Aim of the task:
Decide whether each statement below agrees with the court transcript about section 33(2) of the Criminal Procedure Act. For each one, answer yes or no and quote the exact words of the transcript that settle the matter.
1. Mr Wendler says that cultivation was the only issue agitated at trial.
2. The passage said to be on page 13 of the application book accepts that the accused did not know of the plots upon his land.
3. The passage said to be on page 14 describes the crop as quite advanced.

Document text:
________________

MR WENDLER:   No, your Honour.

HAYNE J:   What issues were agitated at trial other than the single issue of cultivate?

MR WENDLER:    Well, that was the only issue that was agitated, but that is not the issue here. The issue here is whether or not a judge sitting without a jury has complied with the mandatory provisions of section 33(2) of the Criminal Procedure Act.

GAUDRON J:   But that can be complied with if, as a matter of necessary implication ‑ ‑ ‑

MR WENDLER:    It is not even ‑ ‑ ‑

GAUDRON J:   That is so.

MR WENDLER:    The reasons for a judgment by the primary judge do not even go that far, in my respectful submission.

HAYNE J:   Could you answer the question I posed to Mr Blackmore?  This fellow contemplating his fate in jail, would he know what the judge found on the issue tendered at his trial?

MR WENDLER:    No.  In fact, what he understood the judge found and based his criminal responsibility on was what is identified on page 13 of the application book in the reasons for judgment of the primary judge at line 20, where it is expressed:

Having rejected the accused’s evidence I reject as being completely untenable the view that he did not know of the existence of these plots upon his land.

And it goes on further on page 14 at line 20:

It is inconceivable that, some of the plots being so close to his house, that he would not know of their existence at some time over the many months that they must have been there because they were quite an advanced crop.

In other words, this applicant thought he was convicted of cultivation on the basis that his version of events were rejected and he must have known of the existence of these Indian hemp crops.  In short, there has been a finding of guilt on a basis totally alien to the charge.

GAUDRON J:   Well, you pick that up but that really is the trial judge’s explanation for rejecting his evidence that he did not know.  The finding of cultivation is the inference drawn from the presence of the equipment on the property.  And what your argument would seem to go to is this, it would seem to say that in any circumstantial case, there has to be a more precise finding that cultivate.

________________

Source information:
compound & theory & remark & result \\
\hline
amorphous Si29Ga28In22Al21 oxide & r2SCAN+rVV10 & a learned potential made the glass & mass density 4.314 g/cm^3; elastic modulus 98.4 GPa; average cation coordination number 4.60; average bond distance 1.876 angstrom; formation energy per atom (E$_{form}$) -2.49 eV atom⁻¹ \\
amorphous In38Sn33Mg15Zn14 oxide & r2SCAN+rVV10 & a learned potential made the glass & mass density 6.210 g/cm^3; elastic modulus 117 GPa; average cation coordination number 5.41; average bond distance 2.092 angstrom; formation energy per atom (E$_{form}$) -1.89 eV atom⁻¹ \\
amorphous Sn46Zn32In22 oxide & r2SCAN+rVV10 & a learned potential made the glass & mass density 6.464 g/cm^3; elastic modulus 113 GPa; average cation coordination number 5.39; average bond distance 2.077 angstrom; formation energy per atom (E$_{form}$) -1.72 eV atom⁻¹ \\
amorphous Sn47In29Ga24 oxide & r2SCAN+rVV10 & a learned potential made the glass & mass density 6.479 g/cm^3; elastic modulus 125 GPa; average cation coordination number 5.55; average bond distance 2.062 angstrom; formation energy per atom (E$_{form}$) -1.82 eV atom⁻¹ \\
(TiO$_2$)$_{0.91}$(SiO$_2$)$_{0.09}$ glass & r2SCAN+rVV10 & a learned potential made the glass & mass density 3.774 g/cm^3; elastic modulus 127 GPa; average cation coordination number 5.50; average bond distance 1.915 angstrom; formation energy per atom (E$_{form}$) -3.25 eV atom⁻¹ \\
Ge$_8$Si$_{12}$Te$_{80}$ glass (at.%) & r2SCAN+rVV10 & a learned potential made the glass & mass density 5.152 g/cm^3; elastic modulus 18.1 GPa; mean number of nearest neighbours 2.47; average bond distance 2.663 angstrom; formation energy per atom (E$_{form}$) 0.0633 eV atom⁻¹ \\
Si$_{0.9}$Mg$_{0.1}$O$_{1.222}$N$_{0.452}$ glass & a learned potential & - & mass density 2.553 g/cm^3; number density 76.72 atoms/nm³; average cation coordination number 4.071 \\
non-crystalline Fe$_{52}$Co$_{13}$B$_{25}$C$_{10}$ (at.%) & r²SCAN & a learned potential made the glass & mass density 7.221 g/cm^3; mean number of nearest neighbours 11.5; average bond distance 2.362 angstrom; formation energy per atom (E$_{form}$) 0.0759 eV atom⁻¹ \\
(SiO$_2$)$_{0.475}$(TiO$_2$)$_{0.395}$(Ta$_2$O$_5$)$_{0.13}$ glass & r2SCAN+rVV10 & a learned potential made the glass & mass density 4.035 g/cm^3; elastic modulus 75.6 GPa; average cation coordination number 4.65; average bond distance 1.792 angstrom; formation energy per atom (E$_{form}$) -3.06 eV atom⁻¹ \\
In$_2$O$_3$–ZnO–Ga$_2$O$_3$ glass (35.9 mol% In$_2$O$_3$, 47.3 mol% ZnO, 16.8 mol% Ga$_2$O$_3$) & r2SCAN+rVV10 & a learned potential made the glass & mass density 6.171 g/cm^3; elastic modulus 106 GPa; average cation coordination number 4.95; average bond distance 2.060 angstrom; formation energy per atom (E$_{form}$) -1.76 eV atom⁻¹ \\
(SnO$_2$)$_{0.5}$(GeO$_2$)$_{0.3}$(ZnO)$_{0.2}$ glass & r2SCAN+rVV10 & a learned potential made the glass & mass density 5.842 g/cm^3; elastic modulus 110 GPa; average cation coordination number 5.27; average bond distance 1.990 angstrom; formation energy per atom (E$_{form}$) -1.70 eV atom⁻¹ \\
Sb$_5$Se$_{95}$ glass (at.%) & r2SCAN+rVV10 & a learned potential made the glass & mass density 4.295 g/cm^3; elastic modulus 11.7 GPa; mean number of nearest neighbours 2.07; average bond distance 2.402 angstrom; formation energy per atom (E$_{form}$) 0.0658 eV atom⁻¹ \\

________________

Solution to this task:
1. Yes: "that was the only issue that was agitated"
2. No: "I reject as being completely untenable the view that he did not know of the existence of these plots upon his land"
3. Yes: "they were quite an advanced crop"